There is a new Economic Policy Institute report, h/t'ed by Paul Krugman, on the long term negative consequences of recession and unemployment. I have attached the report, A Economic Scarring: The long-term impacts of the recession by John Irons, to this post.
Here are the highlights:
- Educational achievement: Unemployment and income losses can reduce educational achievement by threatening early childhood nutrition; reducing families’ abilities to provide a supportive learning environment (including adequate health care, summer activities, and stable housing); and by forcing a delay or abandonment of college plans.
- Opportunity: Recession-induced job and income losses can have lasting consequences on individuals and families. The increase in poverty that will occur as a result of the recession, for example, will have lasting consequences for kids, and will impose long-lasting costs on the economy.
- Private investment: Total non-residential investment is down by 20% from peak levels through the second quarter of 2009. The reduction in investment will lead to reduced production capacity for years to come. Furthermore, since technology is often embedded in new capital equipment, the investment slowdown can also be expected to reduce the adoption of new innovations.

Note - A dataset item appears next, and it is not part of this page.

r²SCAN gives RuCoGeSi in P2_1 a calculated electronic band gap of 0.00 eV. HSE06@PBE gives Al3GaP4 in P-43m a calculated electronic band gap of 2.35 eV. HSE06@PBE gives the (11-20) face of wurtzite SiGe (3.9 Å film, hydrogen-capped) a calculated electronic band gap of 3.68 eV. In the lab, Si0.5Ge0.5 (alloy, amorphous) shows an optical gap of 1.45 eV (film, hydrogenated a-Si,Ge:H, about 50 at.% Ge, glow discharge, Tauc plot). r²SCAN gives KNbO3 in Pm-3m a calculated electronic band gap of 1.97 eV. r²SCAN gives the (11-20) face of AuNiPdSn in P3m1 (4.0 Å film) a calculated electronic band gap of 0.00 eV. r²SCAN predicts that Sr2Fe4P3Br3 in Amm2 has a calculated electronic band gap of 0.00 eV. PBE+U predicts that the (001) face of VO2(R) (5.6 Å film) has a calculated electronic band gap of 1.15 eV. When bulk VO2 (monoclinic) is measured, the band gap is 0.7 eV (semiconducting phase below 67 C). AM05 gives the (010) surface of Cd3SSeTe in Cm (4.3 Å film) a calculated electronic band gap of 2.27 eV. PBEsol predicts that Au9Cd3SnPb2 in R3 has a calculated electronic band gap of 0.00 eV. PBE gives the (11-20) face of Sc2CO in P-6m2 (3.8 Å film) a calculated electronic band gap of 0.27 eV. PBEsol gives Hg3ZnS2Se2 in Pmm2 a calculated electronic band gap of 0.00 eV. r2SCAN+D3(BJ) predicts that the (001) surface of rock-salt RbCl in Fm-3m (9.8 Å film) has a calculated electronic band gap of 5.56 eV. Experiment gives bulk RbCl (NaCl type, Fm-3m) a band gap of 8.2 eV. HSEsol predicts that the (11-20) surface of MgZnTe2 in R3m (4.4 Å film) has a calculated electronic band gap of 3.41 eV. HSE06 gives Cs2SnGeCl6 in P4/mmm a calculated electronic band gap of 0.73 eV. r2SCANh gives InGa3SeS3 in P3m1 a calculated electronic band gap of 2.15 eV. HSE06@PBE gives a sheet of Au2WS4 in P-42m (3 layers) a calculated electronic band gap of 1.44 eV.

- Entrepreneurial activity and business formation: New and small businesses are often at the forefront of technological advancement. With the credit crunch and the reduction in consumer demand, small businesses are seeing a double squeeze. For example, in 2008, 43,500 businesses ﬁled for bankruptcy, up from 28,300 businesses in 2007 and more than double the 19,700 ﬁlings in 2006. Only 21 active ﬁrms had an initial public oﬀering in 2008, down from an average of 163 in the four years prior.
Irons calls these events scarring and can last across generations of families. We have other reports on how people who are laid off rarely obtain their original income levels.
What a surprise, people, i.e. workers are not disposable.